● **Required work**
**A)** According to the post on the Sasquach type system, what is the language's core data abstraction?
**B)** Do these statements agree with the post on the Sasquach type system? Reply yes or no to each and quote the deciding words exactly. (i) Everything the post mentions has already been implemented. (ii) Two struct types with the same public field and function types are equivalent. (iii) Modules must have type annotations on all of their public fields and functions.

● **Given text**
____________

Building Blocks of the Sasquach Type System

10 Jul, 2021

This post I will describe my current vision for the Sasquach type system. Some content mentioned here is already implemented, though much of it is not. I indicate what's currently working¹ at the end of each section . I expect some aspects of the type system to change as I continue to implement it.

Structs

Sasquach is a high level functional language that aims to feel like you're (mostly) writing dynamically typed code. As a result, the type system needs to be quite flexible. The core data abstraction is a struct. A struct consists of an unordered, immutable set of fields and functions. Structs are not nominal, so two struct types are equivalent if they contain the same public field and function types. Note that this does not mean if you compare two structs at runtime that they will be equal, it only means that their types are the same.

{ foo: (n: Int) -> boolean, bar: String, baz: { foobar: Double } } == { bar: String, baz: { foobar: Double }, foo: (n: Int) -> Boolean }

Sasquach also has first-class modules, which are just singleton structs.

FooModule {
    count: Int = 10,
    add = (a: Int, b: Int): Int -> a + b,
}

let fooStructLiteral = { count = 20, add: (a: Int, b: Int): Int -> a + b }

typeof FooModule == typeof fooStructLiteral

The one difference between modules and struct literals is that modules require type annotations on all of their public fields and functions. There are two reasons for this:

It provides API documentation to those that wish to use the module.
It simplifies and accelerates the type resolution process.

The second point has a massive effect on the compilation speed and IDE experience. When a module imports another module, it only has to look at the defined type signature. This makes type checking embarrassingly parallel at the module level. With full type inference, the type system needs to recursively resolve the parameter types and return types of any functions being used. Requiring type signatures also greatly helps with IDE support, as it means that making changes to a function only affects the type checking of other modules if it changes the signature. Here's an example of the issues full type inference can cause for IDEs:

Greeting {
  // Inferred type is (greeting: String) -> String
  improveGreeting = (greeting: String) -> {
    "${greeting}!"

____________

● **Exercise data**
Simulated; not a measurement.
{"material": "amorphous SiO₂/largely crystalline HfO₂ with an oxide layer of 75% Zr and 25% Ti", "family": "dipole layers between amorphous silica and largely crystalline hafnia", "design": {"dopant": "Zr", "codopant": "Ti", "share": 25}, "added_cations_1e14_per_cm2": {"Ti": 1.81, "Zr": 5.44}, "method": "Learned potentials made this structure. NEP89 quenched the two films, and PET-MAD relaxed them, and then, with every mass set to 25 u, melted the middle of the stack at 5000 K, held it at 3200 K for 4.5 ps, cooled it to 1400 K in 9 ps and then to 100 K, and relaxed it. r²SCAN at 500 eV (PAW, Γ point, dipole correction) then relaxed it for up to 12 steps, towards 0.12 eV/Å. Atoms tagged 0 stayed where the potentials put them, and those tagged 2 moved as one body. The undoped stacks' and crystalline oxides' values were calculated beforehand in the DFT code, with the same PAW files. A threshold shift is the vacuum step of a blank, which is the same stack with a layer of HfO₂, less this stack's.", "check_against_measurements": "This method missed its check: for six elements, differences between mean shifts were 0.32 V off, where 0.25 was allowed and predicting no change gives 0.44. That supports a large change's direction, and not its size. The other quantities are unchecked. Measured with Ti alone, in other stacks: about +0.25 V for 1 nm of its oxide (Maeng et al., Applied Physics Letters 96, 082905, 2010). No measured shift was compared for Zr.", "limits": "There is no silicon channel, gate metal or fixed charge, and the layer was put at the interface by hand. The potentials have no explicit long-range electrostatics. PET-MAD's energies favour large dipoles more than r²SCAN's do, so it probably exaggerates differences between layers. The slab's free faces can set its gap. The melt's height is fixed by an assumed volume for each oxide, which the added thickness mostly repeats.", "note": "This is one small glass. Its step scatters from glass to glass by 0.6 to 1.2 V, depending on the layer, so only the mean of many is a prediction. A state's shares are as the DFT code divides it among the atoms, and another division would give other shares.", "zero_of_the_shifts": "The blank only adds HfO₂ to HfO₂, which should shift nothing, yet its vacuum step lies 0.26 ± 0.05 V from that of the stack with no layer, for an unknown cause. So the zero of these shifts is unsure by about that much, and those from the blank were mostly more negative than the measured ones. This layer's mean shift is negative from the blank and positive from the stack with no layer, so the calculation doesn't show which way it moves a threshold.", "threshold_shift_of_all_cells_V": {"mean": -0.047, "standard_error": 0.061, "cells": 127, "mean_from_the_stack_with_no_layer": 0.218}, "r2SCAN": {"vacuum_step_hafnia_less_silica_eV": -1.837, "slab_gap_eV": 3.876, "highest_filled_state_shares": {"Si": 0.02, "O": 0.95, "Hf": 0.0, "Ti": 0.0, "Zr": 0.02}, "lowest_empty_state_shares": {"Si": 0.01, "O": 0.21, "Hf": 0.05, "Ti": 0.7, "Zr": 0.03}, "threshold_shift_V": 0.464, "largest_force_left_eV_per_angstrom": 0.069, "dopants": {"Ti": {"effective_coordination_number": 4.13, "oxygen_bond_angstrom": 1.849, "share_of_its_oxygens_on_Si": 0.44, "share_of_its_oxygens_on_Hf": 0.44}, "Zr": {"effective_coordination_number": 4.94, "oxygen_bond_angstrom": 2.073, "share_of_its_oxygens_on_Si": 0.38, "share_of_its_oxygens_on_Hf": 0.5}}, "Si_O_Si_bridges": 42, "oxygens_on_one_Si": 12, "O_O_bonds": 0}, "structure_from_the_learned_potentials": {"cell_angstrom": [10.5, 10.5, 29.0], "elements": "Si Si Si O Si O Si O O O O Si Si Si Si O O Si O Si Si O O Si O Si O O Si O O Si O Si O Si Si O Si Si Si O O O O O O O O Si O O O O Si O O O O O O O O O O O O O O O O O O Hf Hf O O O O O O O O O Hf O O O O O O O O Hf O O O Hf O Hf O O Hf O Hf Hf Hf O O O Hf O O Hf Hf O O Hf O O Hf Hf O O O Hf Hf O O Hf Hf O Hf O O O O Hf Hf O O Hf O O O O Ti Zr O O O O O Zr O Zr O O Zr Ti O O O O O Zr O Zr", "tags": "101111000111011101011101101001101000010001110000010101001001000001010111211112112111222122212111221211221122222222112222112121111211212112121221111111111111111111111111", "positions_angstrom": [[0.399, 9.789, 11.516], [4.583, 10.281, 6.115], [4.614, 6.044, 10.41], [8.516, 1.852, 12.283], [10.09, 2.287, 12.266], [8.201, 3.981, 10.061], [7.96, 3.932, 8.5], [3.571, 0.845, 5.357], [2.392, 4.998, 7.619], [7.056, 4.137, 14.85], [5.732, 6.944, 9.632], [6.111, 9.578, 12.578], [2.43, 1.911, 5.874], [3.226, 0.07, 11.487], [5.204, 2.998, 10.388], [3.234, 0.732, 9.979], [4.439, 0.126, 7.718], [8.928, 4.914, 11.159], [9.932, 1.533, 7.373], [3.501, 2.577, 13.066], [7.708, 1.126, 11.085], [4.451, 6.327, 11.982], [4.771, 2.489, 8.896], [8.434, 7.672, 16.135], [5.3, 4.588, 10.243], [3.667, 1.329, 8.519], [3.185, 6.247, 9.692], [2.744, 3.464, 5.446], [8.448, 7.494, 6.672], [6.391, 10.409, 13.975], [2.861, 1.157, 12.643], [3.612, 7.319, 6.402], [2.019, 9.488, 11.463], [7.721, 10.218, 5.933], [0.664, 5.128, 5.753], [2.115, 6.365, 8.45], [6.062, 6.389, 8.14], [6.456, 2.058, 10.731], [2.249, 4.91, 5.994], [8.604, 1.15, 8.227], [9.87, 1.815, 5.769], [10.117, 3.853, 11.629], [10.248, 8.886, 10.274], [9.173, 6.393, 10.46], [9.361, 3.34, 5.432], [0.924, 1.578, 5.304], [7.606, 2.42, 8.042], [9.434, 7.773, 7.95], [8.337, 8.736, 5.631], [9.961, 7.467, 9.494], [4.711, 6.505, 7.28], [4.317, 2.938, 11.73], [7.852, 10.403, 7.546], [7.194, 10.155, 11.512], [9.651, 4.77, 6.176], [9.295, 4.494, 7.748], [0.76, 6.566, 9.213], [6.132, 10.405, 5.588], [3.072, 6.178, 5.346], [4.303, 2.512, 14.474], [4.128, 8.732, 5.816], [7.008, 7.414, 7.366], [8.808, 6.131, 5.841], [6.715, 4.896, 8.13], [2.352, 7.602, 7.412], [0.241, 2.477, 13.72], [8.712, 0.802, 5.19], [0.252, 0.946, 11.496], [2.51, 1.845, 7.501], [8.705, 0.912, 9.807], [8.904, 0.956, 15.557], [7.841, 5.235, 12.316], [8.622, 1.678, 23.737], [2.24, 6.883, 19.812], [8.384, 0.141, 19.704], [1.112, 6.612, 13.222], [6.711, 3.831, 17.408], [8.591, 3.428, 21.782], [2.43, 5.186, 15.473], [6.165, 1.315, 16.416], [0.937, 8.664, 23.81], [9.278, 8.719, 19.896], [4.669, 4.9, 20.172], [9.863, 5.107, 20.206], [4.746, 5.166, 22.266], [8.625, 8.67, 23.746], [8.589, 10.417, 21.79], [7.311, 2.019, 19.509], [5.866, 3.419, 21.97], [3.376, 1.67, 23.749], [8.594, 6.928, 21.781], [4.551, 1.659, 20.146], [0.621, 6.922, 21.981], [3.156, 3.408, 19.669], [4.323, 3.253, 17.948], [0.357, 7.012, 18.838], [3.377, 8.661, 23.737], [7.335, 6.919, 23.363], [1.966, 1.826, 19.641], [10.001, 5.174, 22.268], [5.12, 5.696, 16.718], [8.556, 6.545, 17.38], [7.33, 3.424, 23.363], [3.342, 6.899, 21.789], [5.772, 5.372, 18.628], [2.958, 0.147, 19.74], [10.002, 8.669, 22.28], [3.336, 10.423, 21.792], [3.337, 3.41, 21.783], [3.375, 5.157, 23.743], [10.002, 1.671, 22.275], [0.935, 1.672, 23.805], [0.932, 5.172, 23.801], [7.333, 10.421, 23.371], [5.35, 8.716, 18.443], [7.916, 6.603, 15.024], [0.614, 3.421, 21.984], [2.086, 10.417, 23.38], [6.186, 8.667, 23.794], [0.615, 10.419, 21.997], [8.826, 3.396, 19.642], [5.688, 1.708, 18.365], [6.18, 5.17, 23.792], [6.622, 10.227, 18.79], [8.622, 5.178, 23.733], [0.353, 8.904, 18.081], [3.412, 6.749, 16.355], [7.436, 8.934, 16.334], [6.597, 7.247, 18.958], [2.085, 6.913, 23.373], [8.802, 6.691, 19.526], [1.719, 9.013, 19.614], [4.745, 1.671, 22.272], [3.707, 6.919, 18.479], [6.183, 1.676, 23.796], [9.737, 1.635, 20.192], [4.409, 8.917, 20.158], [4.753, 8.665, 22.27], [10.308, 1.502, 16.849], [5.861, 10.42, 21.986], [9.474, 10.482, 18.03], [2.086, 3.417, 23.371], [5.867, 6.916, 21.972], [1.99, 4.975, 19.653], [10.091, 4.549, 15.354], [1.897, 8.198, 16.788], [7.264, 0.167, 15.538], [0.93, 8.279, 14.337], [1.918, 10.015, 14.691], [4.864, 5.306, 14.261], [9.953, 8.256, 15.967], [10.369, 9.185, 12.923], [9.404, 3.143, 17.666], [5.265, 3.823, 15.715], [6.384, 8.024, 12.93], [2.951, 9.924, 16.289], [4.632, 9.87, 11.928], [2.432, 3.827, 13.252], [8.367, 4.647, 16.247], [1.115, 3.71, 14.837], [1.392, 0.134, 17.436], [4.529, 8.581, 16.562], [1.38, 2.522, 16.13], [7.539, 5.0, 19.531], [3.084, 7.594, 14.524], [2.945, 5.907, 13.365], [4.103, 0.182, 18.039], [6.557, 6.125, 13.474]]}, "structure_after_r2SCAN": {"cell_angstrom": [10.5, 10.5, 29.0], "elements": "Si Si Si O Si O Si O O O O Si Si Si Si O O Si O Si Si O O Si O Si O O Si O O Si O Si O Si Si O Si Si Si O O O O O O O O Si O O O O Si O O O O O O O O O O O O O O O O O O Hf Hf O O O O O O O O O Hf O O O O O O O O Hf O O O Hf O Hf O O Hf O Hf Hf Hf O O O Hf O O Hf Hf O O Hf O O Hf Hf O O O Hf Hf O O Hf Hf O Hf O O O O Hf Hf O O Hf O O O O Ti Zr O O O O O Zr O Zr O O Zr Ti O O O O O Zr O Zr", "tags": "101111000111011101011101101001101000010001110000010101001001000001010111211112112111222122212111221211221122222222112222112121111211212112121221111111111111111111111111", "positions_angstrom": [[0.293, 9.79, 11.461], [4.583, 10.281, 6.115], [4.607, 6.041, 10.381], [8.436, 1.788, 12.3], [10.0, 2.243, 12.278], [8.192, 3.948, 10.061], [7.96, 3.932, 8.5], [3.571, 0.845, 5.357], [2.392, 4.998, 7.619], [6.851, 4.091, 14.736], [5.729, 6.945, 9.631], [5.987, 9.56, 12.495], [2.43, 1.911, 5.874], [3.119, 0.037, 11.426], [5.159, 2.997, 10.398], [3.166, 0.727, 9.942], [4.439, 0.126, 7.718], [8.873, 4.9, 11.169], [9.932, 1.533, 7.373], [3.335, 2.566, 12.994], [7.637, 1.099, 11.075], [4.427, 6.333, 11.949], [4.771, 2.489, 8.896], [8.144, 7.678, 15.988], [5.291, 4.585, 10.249], [3.667, 1.329, 8.519], [3.171, 6.244, 9.699], [2.744, 3.464, 5.446], [8.448, 7.494, 6.672], [6.18, 10.449, 13.868], [2.752, 1.135, 12.559], [3.612, 7.319, 6.402], [1.905, 9.466, 11.4], [7.721, 10.218, 5.933], [0.664, 5.128, 5.753], [2.115, 6.365, 8.45], [6.062, 6.389, 8.14], [6.397, 2.066, 10.78], [2.249, 4.91, 5.994], [8.604, 1.15, 8.227], [9.87, 1.815, 5.769], [10.031, 3.83, 11.701], [10.168, 8.884, 10.223], [9.157, 6.358, 10.443], [9.361, 3.34, 5.432], [0.924, 1.578, 5.304], [7.606, 2.42, 8.042], [9.434, 7.773, 7.95], [8.337, 8.736, 5.631], [9.939, 7.444, 9.484], [4.711, 6.505, 7.28], [4.215, 2.961, 11.704], [7.852, 10.403, 7.546], [7.092, 10.126, 11.45], [9.651, 4.77, 6.176], [9.295, 4.494, 7.748], [0.761, 6.569, 9.22], [6.132, 10.405, 5.588], [3.072, 6.178, 5.346], [4.058, 2.47, 14.439], [4.128, 8.732, 5.816], [7.008, 7.414, 7.366], [8.808, 6.131, 5.841], [6.715, 4.896, 8.13], [2.352, 7.602, 7.412], [0.125, 2.372, 13.753], [8.712, 0.802, 5.19], [0.182, 0.947, 11.464], [2.51, 1.845, 7.501], [8.654, 0.911, 9.811], [8.634, 1.018, 15.454], [7.733, 5.244, 12.265], [8.197, 1.703, 23.59], [1.882, 6.901, 19.647], [8.07, 0.143, 19.551], [0.945, 6.59, 13.04], [6.485, 3.911, 17.304], [8.166, 3.453, 21.636], [2.176, 5.212, 15.316], [5.89, 1.355, 16.318], [0.512, 8.689, 23.664], [8.91, 8.731, 19.816], [4.276, 4.943, 20.027], [9.502, 5.135, 20.052], [4.321, 5.191, 22.12], [8.2, 8.695, 23.6], [8.164, 10.442, 21.644], [6.961, 2.012, 19.364], [5.441, 3.444, 21.824], [2.951, 1.695, 23.602], [8.169, 6.953, 21.635], [4.166, 1.679, 20.013], [0.196, 6.947, 21.835], [2.798, 3.433, 19.495], [4.071, 3.284, 17.834], [0.029, 7.059, 18.676], [2.952, 8.686, 23.59], [6.91, 6.944, 23.216], [1.611, 1.843, 19.39], [9.577, 5.199, 22.122], [4.829, 5.69, 16.589], [8.257, 6.588, 17.262], [6.905, 3.448, 23.216], [2.918, 6.924, 21.642], [5.45, 5.361, 18.509], [2.598, 0.167, 19.588], [9.577, 8.694, 22.133], [2.911, 10.448, 21.646], [2.912, 3.435, 21.636], [2.95, 5.182, 23.596], [9.577, 1.696, 22.128], [0.51, 1.697, 23.659], [0.507, 5.197, 23.654], [6.908, 10.446, 23.224], [4.993, 8.715, 18.323], [7.63, 6.578, 14.916], [0.189, 3.446, 21.838], [1.662, 10.442, 23.234], [5.761, 8.692, 23.648], [0.19, 10.444, 21.85], [8.441, 3.429, 19.485], [5.344, 1.668, 18.257], [5.756, 5.195, 23.646], [6.299, 10.206, 18.666], [8.197, 5.203, 23.587], [0.06, 8.897, 17.81], [3.165, 6.762, 16.195], [7.181, 8.964, 16.191], [6.251, 7.261, 18.805], [1.66, 6.938, 23.227], [8.44, 6.731, 19.392], [1.392, 9.044, 19.37], [4.32, 1.696, 22.126], [3.352, 6.969, 18.313], [5.758, 1.701, 23.649], [9.366, 1.677, 20.053], [4.036, 8.933, 20.026], [4.328, 8.69, 22.124], [10.047, 1.547, 16.735], [5.436, 10.445, 21.84], [9.21, 10.5, 17.902], [1.661, 3.442, 23.225], [5.442, 6.941, 21.826], [1.636, 4.995, 19.452], [9.87, 4.575, 15.214], [1.606, 8.206, 16.508], [7.01, 0.213, 15.442], [0.754, 8.215, 14.202], [1.788, 9.949, 14.436], [4.646, 5.222, 14.14], [9.67, 8.236, 15.793], [10.196, 9.178, 12.836], [9.1, 3.174, 17.536], [5.065, 3.802, 15.615], [6.276, 8.025, 12.881], [2.711, 9.966, 16.079], [4.511, 9.807, 11.84], [2.245, 3.795, 13.143], [8.14, 4.665, 16.109], [0.926, 3.734, 14.789], [1.086, 0.126, 17.153], [4.247, 8.604, 16.41], [1.137, 2.647, 16.169], [7.164, 5.044, 19.489], [2.922, 7.532, 14.336], [2.773, 5.861, 13.198], [3.781, 0.18, 17.909], [6.328, 6.09, 13.323]]}, "run_times": ["melt and quench of 2 cells with the learned potential PET-MAD, 64 runs (168 atoms): 2,771 to 4,837 s each on 4 vCPUs (AMD EPYC, Intel Xeon).", "r²SCAN relaxation, 128 runs (168 atoms): 106 to 725 s each on 16 vCPUs (AMD EPYC, Intel Xeon).", "HSE06 single point, 4 runs (168 atoms): 511 to 561 s each on 16 vCPUs (AMD EPYC)."]}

____________

● **Answers to the problems**
**A)** A struct.

**B)**
(i) No: "Some content mentioned here is already implemented, though much of it is not."
(ii) Yes: "two struct types are equivalent if they contain the same public field and function types"
(iii) Yes: "modules require type annotations on all of their public fields and functions"